1 to 2 grams (roughly half to one teaspoon) for a traditional usucha thin tea. 4 to 5 grams for a koicha thick tea. The standard chawan holds enough water for either method. More than 2 grams in a usucha-style preparation will taste overly grassy and bitter.
What is the difference between ceremonial and culinary grade matcha?
Ceremonial grade matcha is made from the youngest first-harvest leaves, stone-ground slowly, vibrant green, smooth and slightly sweet. Designed to be drunk straight with water. Culinary grade is made from later harvests, stronger and more bitter, designed to hold up against milk and sugar in lattes and baking. Using culinary grade straight produces bitter results.
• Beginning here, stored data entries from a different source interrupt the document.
Simulation summary

Q: What does ωB97M-V//ωB97X-D3(BJ) give for gaseous InBr3(PMe3) (name: tribromo(trimethylphosphine)indium)?
A: The Br 4p weight in the hole orbital created by vertical ionization is 55 %, the P 3p weight in the hole orbital created by vertical ionization is 27 %, the C 2p weight in the hole orbital created by vertical ionization is 5 %, the P 3s weight in the hole orbital created by vertical ionization is 5 %, the H 1s weight in the hole orbital created by vertical ionization is 4 % and the root-mean-square orbital radius r_rms of the electron removed by vertical ionization is 2.7 Å.

Q: What does B3LYP-D4/C-PCM give for the intermediate in the aqueous cleavage of the Si-C bond of Si(OH)3-CH2SiH3 (a cluster model of SiC or SiCO) by HF (2 further explicit waters, etchant at 1 mol/L, dissociative path; at this point: with the bond broken and nothing in its place)?
A: The Si-C bond distance (bond to the leaving group) is 3.771 Å.

Task: estimate the B2GP-PLYP-D3(BJ)//ωB97X-D3(BJ) result for the reaction GeF(NH₂)₃(g) + e⁻ → GeF(NH₂)₂⁻(g) + NH₂(g) (remark: not checked against measurements).
Answer: thermodynamic threshold energy at 0 K 1.68 eV

Task: estimate the LAK on r²SCAN geometries result for an O atom (bonded to 1 In, 1 Ga and 1 Zn; 3.76 Å from the defect) at interstitial H (charge -1; as H on metal; nearest metals In at 1.9 Å, In at 2.0 Å, Zn at 3.3 Å, Zn at 3.3 Å and Ga at 3.3 Å) in amorphous InGaZnO4 (remark: such values missed their lab check; a learned potential made the glass; usually not the lowest form at this charge).
Answer: C_Q(¹⁷O) 5.75 MHz

Task: estimate the RPBE ΔSCF on r²SCAN+rVV10 geometries result for a surface Rh atom (bonded to 9 Rh, and to Cl of the adsorbate; 0.1 Å above the adsorbate-free surface's top heavy atom; one of 4 alike) beside intact adsorbed TaCl5 on pristine Rh(111) (coverage 1.01 × 10¹⁴ cm⁻²) (remark: its lab check passed, but had no case like this).
Answer: binding energy of the Rh 3d5/2 photoemission line (zero at the Fermi level, calibrated using one measured line) 306.82 eV and Rh 3d5/2 chemical shift referenced to the substrate's own Rh 3d5/2 line -0.40 eV

Task: estimate the ωB97X-D3(BJ) result for gaseous HfCpCl2 (name: dichloro(cyclopentadienyl)hafnium).
Answer: zero-point vibrational energy (ZPVE) 2.370 eV

Q: What does r²SCAN molecular dynamics give for a primary knock-on germanium atom in ordered Si₀.₅Ge₀.₅ (F-43m, No. 216) (primary knock-on atom with 4 bonds to Si, given 27.1 eV of kinetic energy roughly 3° from [110], 33° from head-on with a bonded neighbor, aimed 0.2 Å wide of the Ge atom 3.9 Å ahead, one 144-atom simulation at 0 K)?
A: The potential energy relative to the perfect crystal at 5.31 fs is 1.36 eV, the potential energy relative to the perfect crystal at 8.05 fs is 3.09 eV, the potential energy relative to the perfect crystal at 12.42 fs is 5.74 eV, the potential energy relative to the perfect crystal at 18.9 fs is 5.73 eV, the potential energy relative to the perfect crystal at 25.92 fs is 7.36 eV and the potential energy relative to the perfect crystal at 38.96 fs is 12.62 eV.

Task: estimate the RPBE on rescaled r²SCAN geometries result for a free-standing 1.1 nm thick (100) film of Mo (Im-3m) (7 atomic layers) (remark: not checked against measurements).
Answer: per-atom excess energy E_exc vs. bulk (0 K) 0.550 eV atom⁻¹ and energy relative to bulk, normalised to the nominal surface area (T = 0 K) 3.06 J m⁻²

Q: What does r²SCAN+rVV10 give for one Ar atom in non-crystalline SiBCN with 8 atom % H (represented by Si₂₈B₂₄N₅₄C₈H₁₀) (at rest in the deepest energy well of a single cell, centered 3.02 Å from the closest atom of the undisturbed matrix, with a closest contact of 3.02 Å between Ar and H) (remark: the glass is a bond-switching model)?
A: The net atomic charge on Ar (Bader) is -0.01 e, the max. glass-atom displacement is 0.01 Å and the ΔE_strain of the amorphous host is 0.00 eV.

Task: estimate the r²SCAN+rVV10 result for a slab model of the orthorhombic Pca21 Hf₀.₅Zr₀.₅O₂ (011) surface (free-standing, 8 cation layers) (c as the polar axis, Hf layers alternating with Zr layers, each surface carrying 3 adsorbed HCl per 37 Å²) (remark: not checked against measurements).
Answer: energy of the parent bulk crystal relative to the bulk monoclinic (P21/c) phase 38.7 meV per cation

Task: estimate the LDA on r²SCAN+rVV10 geometries result for a slab model of the orthorhombic Pca21 ZrO₂ (011) surface (free-standing, 8 cation layers) (c-axis polarization, 4 H₂O added to each side of the slab, in-plane cell area 38 Å²) (remark: not checked against measurements).
Answer: energy of the parent bulk crystal relative to the bulk monoclinic (P21/c) phase 40.1 meV per cation

Task: estimate the r²SCAN+rVV10 result for one N atom on unsupported pristine monolayer WS₂ in the 1H phase (remark: not checked against measurements).
Answer: further energy gain over its best ordinary site (at a site where it displaces an atom of the sheet, at coarser settings) 1.63 eV

Task: estimate the RPBE//rev-vdW-DF2 result for the reaction Ni(NO)* → Ni* + NO* on Si-terminated NiSi2(111) (remark: this method puts whole depositions too far uphill; the surface itself rearranges).
Answer: energy of reaction with all species adsorbed separately 0.15 eV

Task: estimate the HSE06-D3(BJ) on r²SCAN+rVV10 geometries result for free-standing monolayer 1H-MoS2 with two S vacancies, one in each face and as close as they can be (in a periodic sheet of 79 atoms).
Answer: calculated gap between the filled and empty levels at Γ 1.69 eV

Q: What does scalar-relativistic r²SCAN give for an isolated pair of neutral Cu and Se atoms (lowest electronic state found)?
A: The highest occupied one-electron energy level at an internuclear separation of 2 Å is -5.23 eV.

Task: estimate the B2GP-PLYP-D3(BJ)//ωB97X-D3(BJ) result for the electron-attachment-induced cleavage of vapor-phase Ta(GeH₃)Cl₄ into neutral Ta(GeH₃)Cl₃ and the atomic chlorine anion (remark: not checked against measurements).
Answer: thermodynamic threshold energy at 0 K 0.46 eV

Task: estimate the HSE06 on r²SCAN geometries result for an O atom (neighbours Zn at 1.95 Å (which has 4 O), Zn at 2.08 Å (5 O), In at 2.20 Å (5 O), In at 2.22 Å (6 O); 2.41 Å from the defect) at interstitial H (charge 0; as H on metal; nearest metals Zn at 1.8 Å, In at 2.0 Å, In at 2.7 Å, Zn at 2.9 Å and Zn at 3.6 Å) in amorphous 5:1:3 indium-gallium-zinc oxide (remark: a learned potential made the glass; the structure isn't a minimum in HSE06; this form is never the stable one in HSE06).
Answer: s-orbital spin population in the atom's PAW sphere 0.006 electrons and on-site p spin magnetisation within the PAW radius 0.162 electrons

Task: estimate the r2SCAN result for fluorine substituting for oxygen in amorphous indium zinc oxide with In:Zn = 5:1 (Fermi level at Ec, μ referenced to ½E[F₂] and ½E[O₂]) (remark: a learned potential made the glass; not checked against measurements; some sites trap no further electrons; some of its traps are shallow in r2SCAN, and may ionise in a larger cell).
Answer: root-mean-square deviation of the formation energy from its site average, charge -1 0.71 eV

Task: estimate the LC-ωPBE + transition-state theory with a kT/h prefactor result for a two-Si-backed N dangling-bond trap near Si₃N₄ on polar-face GaN (5.2 Å into the amorphous Si3N4 from interface 1, the Ga face, (0001), of GaN against Si3N4, total charge 0, reaction: N• + H2 → N-H + H) (remark: one path at one site in one model; not checked against measurements).
Answer: log10(k_forward [s⁻¹]), ZPE included, at 125 °C 5.7, log10(k_forward [s⁻¹]), ZPE included, at 400 °C 8.9, log10 k_−1 (k_−1 in s⁻¹, reverse step, ZPE-corrected) at 125 °C 1.1 and log10 k_−1 (k_−1 in s⁻¹, reverse step, ZPE-corrected) at 400 °C 6.2

Q: What does r²SCAN+SOC + Boltzmann transport with a constant relaxation time give for NaTl-type LiCd (DFT-r2SCAN optimised crystal structure) (remark: the same calculation in r2SCAN missed its lab check on Hall coefficients for a constant mean free path)?
A: The ordinary Hall coefficient R0 in the weak-field limit at 295 K (negative for electron-like carriers) is 1.11 ×10⁻¹⁰ m³/C.

Q: What does PBE0-D3(BJ)//ωB97X-D3(BJ) give for the gas-phase dissociative ionization e⁻ + GeCl2(NEtMe) → GeCl2⁺ + NEtMe + 2 e⁻ (remark: not checked against measurements)?
A: The thermodynamic threshold energy at 0 K is 11.26 eV.

Q: What does PBEsol + Boltzmann transport with a constant mean free path give for delta′-Ti₂N (I4₁/amd, No. 141) (DFT-r2SCAN optimised crystal structure) (remark: not checked against measurements)?
A: The Δρ⊥/ρ0 (orbital, averaged over three axes, Bλ = 100 T·nm) is 1.9 %, the Δρ⊥/ρ0 (orbital, averaged over three axes, Bλ = 1000 T·nm) is 42 %, the orbital LMR at B × MFP = 100 T nm (mean of three axes) is 0.72 % and the orbital LMR at B × MFP = 1000 T nm (mean of three axes) is 13 %.

Task: estimate the LAK on r²SCAN geometries result for an O atom (bonded to 2 Ga and 1 Zn; 2.65 Å from the defect) at an O vacancy holding two H (charge 0; as two H on metals; the missing O was bonded to 3 Ga; nearest metals Ga at 1.6 Å, Ga at 2.0 Å, Ga at 2.1 Å, Ga at 3.5 Å and Ga at 3.5 Å) in amorphous Ga-Zn oxide (Ga:Zn = 5:1) (remark: such values missed their lab check; a learned potential made the glass).
Answer: C_Q(¹⁷O) 4.98 MHz

Task: estimate the r²SCAN+rVV10 result for the reaction O-Hf(C5H5)(NMe2)2* + NH3 → O-Hf(C5H5)(NH2)(NMe2)* + HNMe2 (co-reactant's ligand exchange; following O-H* + HfCp(NMe2)3 → O-Hf(C5H5)(NMe2)2* + HNMe2; the grafted Hf is bonded to one O of the surface) on low-cristobalite SiO₂(101) with 4.9 single silanol groups per square nanometre (in-plane supercell area 1.63 nm²) (remark: not checked against measurements).
Answer: energy of adsorption before reaction, with negative values for bound states -0.74 eV and energy of reaction from isolated reactants to isolated products, at the best site identified -0.04 eV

Do I really need a bamboo whisk?
Yes. A metal kitchen whisk does not have the prong density needed to break up matcha powder and create the fine froth. A bamboo chasen with 80+ prongs is the right tool and costs $15 to $25. The whisk also needs a stand to dry properly between uses, which preserves the prong shape for 3 to 6 months of daily use.
Can I make matcha without all the traditional tools?
Yes, but quality suffers. The minimum substitutes: a small mixing bowl in place of a chawan, a fine-mesh handheld milk frother in place of a chasen, a sieve from any tea infuser. The result will be drinkable but not as smooth or properly textured as the traditional method. The bamboo whisk and proper bowl are the two tools most worth investing in if you drink matcha daily.
How long does matcha stay fresh after opening?
30 days at peak flavor when stored sealed in the refrigerator. Matcha oxidizes quickly once exposed to air, losing both color (vibrant green fades to dull olive) and flavor (smooth umami becomes flat and grassy). Buy in small tins rather than large bags to keep more of the supply within the freshness window.